Sun and moisture in the Florida environment break down wood decks, requiring them to be replaced every 10 years or so. Synthetic decking or composite decking looks as good as traditional wood, but lasts much longer.
With warm afternoons and evenings at least 10 months of the year, it’s only natural that a good number of Jacksonville homes have a deck in their backyard. Whether it’s designed as a small barbecue area or is an elaborate outdoor room, traditional wooden decks need to be refinished every couple of years and replaced once every decade.
The next time you upgrade your backyard deck, consider using synthetic decking instead of wood. It looks as attractive as traditional materials, and it resists dirt, peeling, splinters, and rot. Manufacturers have created two different types of synthetic decking material: composite decking and PVC decking. Both last longer than wooden decks, but there are significant differences.
PVC decking has come a long way from the days when it looked like plastic toy parts. Today’s improved materials look and feel like real wood, but never break down in the hot Florida sun. Replacing your deck with PVC won’t cause problems such as splinters, fading, weathering, or loss of finish. Traditional wooden decks need to be cleaned once a week, but hosing twice a year is enough to keep PVC decks looking fresh and new.
In addition to its resilience, PVC decking is easier to install. Wood can bend and warp, and human error can introduce size variations in planks that are supposed to be identical. With synthetic planking, every piece is made in a factory, and each one is the perfect size for your deck project.

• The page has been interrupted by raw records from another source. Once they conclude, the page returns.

| Formula | Symmetry | Method | Bulk modulus [GPa] |
|---|---|---|---|
| NdOI | P4/nmm | r²SCAN+rVV10 | 35 |
| Li8TlPb2BiO12 | P2 | r²SCAN | 91 |
| Li4TiO4 | Cmcm | r²SCAN+rVV10 | 89 |
| HfZn2Al | P4/mmm | r²SCAN | 115 |
| Ge11Si5O32 | P-4 | r²SCAN | 28 |
| Sn8W8O33 | P1 | r²SCAN+U | 78 |
| Hf2Pt2N | P-3m1 | r²SCAN | 168 |
| Co3SbTe2 | Cmcm | r²SCAN | 91 |
| Ba2Gd5Te7 | I4/mmm | r²SCAN | 48 |
| Na3BiO4 | P2/c | r²SCAN | 69 |
| LiIn5Se8 | F-43m | r²SCAN+rVV10 | 55 |
| K3Na3LiAl3Ge2O12 | P1 | r²SCAN | 63 |
| Rb2FeSi3O9 | P-1 | r²SCAN+U | 73 |
| ScZrCdB3 | P-3m1 | r²SCAN | 134 |
| TiWO5 | Pnma | r²SCAN+U | 95 |
| Sr2Ca2Be3(SO4)F12 | P-4m2 | r²SCAN+rVV10 | 79 |
| Nb16Co16GaGe15 | P-42m | GGA-PBEsol | 197 |
| Zn19Zr19NbN40 | Cm | r²SCAN | 183 |
| PdPtInPb | Cmcm | GGA-PBEsol | 119 |
| NaCaHO | Cm | r²SCAN+rVV10 | 56 |
| defect chalcopyrite ZnIn2Te4 | - | GGA-PBEsol | 29 |
| Rb2CuAlAs2 | Ibam | r²SCAN+rVV10 | 28 |
| Sr2Al3O6 | I-43m | r²SCAN | 32 |
| YCuMgS3 | Pnma | r²SCAN | 70 |
| HgAl2GeAs4 | I-42m | r²SCAN+rVV10 | 72 |
| Ba5In4Se3 | I4/mmm | r²SCAN | 34 |
| W2SeS3 | Pnma | r²SCAN | 41 |
| TiNiCu | I4mm | r²SCAN | 175 |
| RbTl3Cl2F2 | R-3m | r²SCAN+rVV10 | 30 |
| Mg4Rh6PtAs6 | Im-3m | r²SCAN | 145 |
| RbNa6Zn8InF24 | R3 | r²SCAN+rVV10 | 86 |
| Ca5Y4Ge10 | Pm | r²SCAN | 62 |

Composite decking is a hybrid between traditional wood and PVC. Ground bits of wood and PVC chips are pressed together to make artificial boards for decking. These boards have the advantage of looking like real wood without suffering from real wood’s quick decay. These composite decking boards resist rot, splintering, and fading just as well as PVC boards. However, they have one definite disadvantage.
In Florida’s humid air and frequent rainstorms, composite decking is vulnerable to mold, even more than some wooden decking materials. The covering of these boards have microscopic holes. When moisture gets into these holes, the mold spores that are so common in Florida air can set up home inside the boards and begin to grow. Their distinctive black and gray spots can be seen on the ends of the boards and on the top and bottom surfaces. Composite decking may be an attractive decking alternative in most of the country, but in the Jacksonville area, it makes more sense to use PVC decking material instead.